This is exactly the problem that the MIX simulator attempts to solve: a tool suite, capable of assembling and executing programs written in the MIXAL language, the MIX computer's assembly language. Features include a simplistic debugger, a complete implementation of the MIX computer's devices, symbol table generation, listing generation and typesetting for TeX, etc.

The full specification of the MIX computer and the MIXAL assembly language can be found in The Art of Computer Programming vol. 1. In fact, this software package has little use to anybody who has not read, or has no intention to read, this series of books, follow its examples, and solve its exercises. So, have fun using it, but first of all, enjoy reading the books!

Using the Tools

The MIXWare distribution contains the complete documentation in the form of a .pdf file. In it, you may find the detailed instructions on how to execute the assembler and make the most out of the simulator. However, a (very) brief tutorial follows.

To assemble a MIXAL program:

MIXASM -f:card -o:primes.deck primes.mixal

This command assembles the file "primes.mixal" as a punched card deck and saves the output to "primes.deck".

The general syntax for MIXASM is:

MIXASM [arguments] [input-file]

where the optional input-file parameter is the name of a text file containing MIXAL code (if unspecified, input comes from the keyboard), and the arguments govern the compilation process. In particular, the --output (or -o for short) argument specifies the compiled output filename (if unspecified, it is sent to the standard output), for example --output:primes.deck sends the output to the file primes.deck. The --format (or -f for short) argument specifies whether the compiled output will be in the form of a punched card deck or a serialized binary file. For instance, -f:card specifies that the output is a card deck, while -f:binary specifies that the output is a binary serialized file. --symtab (or -s for short) outputs the program's symbol table, either to the standard output or to a specified file (works just like the --output argument). Similarly, --list-file (or -lf for short) produces a program listing. In this case, the filename is mandatory.

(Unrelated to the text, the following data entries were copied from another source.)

Relaxed structures: W2MoReSe8

A uniaxial stress strained W2MoReSe8 along [100]. Positive strain is tensile. Indices refer to the conventional cell of the ordered crystal (Pm). The atoms and the rest of the lattice relaxed, so that the only stress is the imposed one.

W2MoReSe8 (Pm), -2.4% uniaxial strain along [100], relaxed in PBE+D3(BJ) (VASP):
{"group": "Pm", "cell": {"a": 5.772, "b": 3.274, "c": 12.775, "beta": 94.94}, "sites": [["Mo", "1a", 0.6926, 0, 0.4952], ["Re", "1b", 0.3056, 0.5, 0.5049], ["Se", "1a", 0.0575, 0, 0.389], ["Se", "1a", 0.448, 0, 0.6461], ["Se", "1a", 0.5995, 0, 0.1119], ["Se", "1a", 0.8887, 0, 0.8504], ["Se", "1b", 0.1097, 0.5, 0.1493], ["Se", "1b", 0.3993, 0.5, 0.8879], ["Se", "1b", 0.5509, 0.5, 0.3539], ["Se", "1b", 0.9495, 0.5, 0.612], ["W", "1a", 0.1928, 0, 0.0072], ["W", "1b", 0.806, 0.5, 0.9925]]}

W2MoReSe8 (Pm), -1.2% uniaxial strain along [100], relaxed in PBE+D3(BJ) (VASP):
{"group": "Pm", "cell": {"a": 5.843, "b": 3.262, "c": 12.744, "beta": 95.44}, "sites": [["Mo", "1a", 0.6925, 0, 0.4954], ["Re", "1b", 0.3053, 0.5, 0.5046], ["Se", "1a", 0.054, 0, 0.3894], ["Se", "1a", 0.4512, 0, 0.646], ["Se", "1a", 0.6, 0, 0.1115], ["Se", "1a", 0.8874, 0, 0.8502], ["Se", "1b", 0.1112, 0.5, 0.1495], ["Se", "1b", 0.3991, 0.5, 0.8884], ["Se", "1b", 0.5471, 0.5, 0.3539], ["Se", "1b", 0.953, 0.5, 0.6115], ["W", "1a", 0.1925, 0, 0.0071], ["W", "1b", 0.8066, 0.5, 0.9926]]}

W2MoReSe8 (Pm), +1.2% uniaxial strain along [100], relaxed in PBE+D3(BJ) (VASP):
{"group": "Pm", "cell": {"a": 5.985, "b": 3.241, "c": 12.677, "beta": 96.18}, "sites": [["Mo", "1a", 0.6922, 0, 0.4957], ["Re", "1b", 0.305, 0.5, 0.5042], ["Se", "1a", 0.049, 0, 0.3901], ["Se", "1a", 0.456, 0, 0.6459], ["Se", "1a", 0.6, 0, 0.1108], ["Se", "1a", 0.8854, 0, 0.8499], ["Se", "1b", 0.1136, 0.5, 0.1499], ["Se", "1b", 0.3995, 0.5, 0.8891], ["Se", "1b", 0.5414, 0.5, 0.3539], ["Se", "1b", 0.9585, 0.5, 0.6107], ["W", "1a", 0.1918, 0, 0.0066], ["W", "1b", 0.8077, 0.5, 0.9932]]}

W2MoReSe8 (Pm), +2.4% uniaxial strain along [100], relaxed in PBE+D3(BJ) (VASP):
{"group": "Pm", "cell": {"a": 6.056, "b": 3.231, "c": 12.641, "beta": 96.42}, "sites": [["Mo", "1a", 0.6918, 0, 0.4959], ["Re", "1b", 0.3048, 0.5, 0.504], ["Se", "1a", 0.0473, 0, 0.3904], ["Se", "1a", 0.4577, 0, 0.6459], ["Se", "1a", 0.5997, 0, 0.1105], ["Se", "1a", 0.885, 0, 0.8498], ["Se", "1b", 0.1143, 0.5, 0.15], ["Se", "1b", 0.4, 0.5, 0.8894], ["Se", "1b", 0.5392, 0.5, 0.3539], ["Se", "1b", 0.9604, 0.5, 0.6103], ["W", "1a", 0.1915, 0, 0.0063], ["W", "1b", 0.8083, 0.5, 0.9935]]}

W2MoReSe8 (Pm), +2.4% uniaxial strain along [100], other dimensions held, relaxed in PBE+D3(BJ) (VASP):
{"group": "Pm", "cell": {"a": 6.056, "b": 3.251, "c": 12.715, "beta": 95.97}, "sites": [["Mo", "1a", 0.6917, 0, 0.4957], ["Re", "1b", 0.305, 0.5, 0.5043], ["Se", "1a", 0.0501, 0, 0.3914], ["Se", "1a", 0.4553, 0, 0.6449], ["Se", "1a", 0.5984, 0, 0.1095], ["Se", "1a", 0.8865, 0, 0.8509], ["Se", "1b", 0.1128, 0.5, 0.1489], ["Se", "1b", 0.4013, 0.5, 0.8904], ["Se", "1b", 0.5416, 0.5, 0.355], ["Se", "1b", 0.9577, 0.5, 0.6094], ["W", "1a", 0.1911, 0, 0.0063], ["W", "1b", 0.8086, 0.5, 0.9935]]}

Relaxed crystal structures

CsBa2LaO4 (Cmmm), relaxed in r2SCAN:
{"group": "Cmmm", "cell": {"a": 7.983, "b": 11.042, "c": 3.826}, "sites": [["La", "2a", 0, 0, 0], ["Cs", "2b", 0.5, 0, 0], ["Ba", "4f", 0.25, 0.25, 0.5], ["O", "4h", 0.1984, 0, 0.5], ["O", "4i", 0, 0.2236, 0]]}

KRa2LaO4 (Cmmm), relaxed in r2SCAN:
{"group": "Cmmm", "cell": {"a": 7.925, "b": 11.107, "c": 3.868}, "sites": [["La", "2a", 0, 0, 0], ["K", "2b", 0.5, 0, 0], ["Ra", "4f", 0.25, 0.25, 0.5], ["O", "4h", 0.2056, 0, 0.5], ["O", "4i", 0, 0.2209, 0]]}

Relaxed structures: Nb2Cu

The outermost plane of Nb on both faces of a (001) film of Nb2Cu was replaced by V, Cr or Zr. The film has 6 atoms in its cell. They relaxed, at the in-plane lattice that an earlier step gave it.

A (001) film of Nb2Cu, about 9 Å thick, relaxed in PBEsol:
6
Lattice="3.2411 0 0 0 3.2411 0 0 0 20.364" pbc="T T F"
Nb 1.621 0 6.705
Nb 0 1.621 8.112
Cu 1.621 0 9.583
Cu 0 1.621 10.781
Nb 1.621 0 12.252
Nb 0 1.621 13.659

A (001) film of Nb2Cu, about 9 Å thick, with V for the outermost Nb, spin-polarized, relaxed in PBEsol:
6
Lattice="3.2411 0 0 0 3.2411 0 0 0 19.9545" pbc="T T F"
V 1.621 0 6.617
Nb 0 1.621 7.919
Cu 1.621 0 9.368
Cu 0 1.621 10.587
Nb 1.621 0 12.035
V 0 1.621 13.338

A (001) film of Nb2Cu, about 9 Å thick, with Cr for the outermost Nb, spin-polarized, relaxed in PBEsol:
6
Lattice="3.2411 0 0 0 3.2411 0 0 0 19.9545" pbc="T T F"
Cr 1.621 0 6.709
Nb 0 1.621 7.899
Cu 1.621 0 9.39
Cu 0 1.621 10.564
Nb 1.621 0 12.056
Cr 0 1.621 13.245

A (001) film of Nb2Cu, about 9 Å thick, with Zr for the outermost Nb, relaxed in PBEsol:
6
Lattice="3.2411 0 0 0 3.2411 0 0 0 19.9545" pbc="T T F"
Zr 1.621 0 6.144
Nb 0 1.621 7.952
Cu 1.621 0 9.362
Cu 0 1.621 10.593
Nb 1.621 0 12.003
Zr 0 1.621 13.81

In the case that you requested a listing or a symbol table, you may additionally specify --pretty-print (or -pp for short) to request that the output be a TeX file so that you may run it through TeX to be typeset nicely.

To start the simulator:

MIX --deck primes.deck or MIX --binary primes.bin

This command starts the simulator and loads the card deck found in the file "primes.deck" or "primes.bin", depending on whether the source has been compiled to a card deck or to a binary serialized file.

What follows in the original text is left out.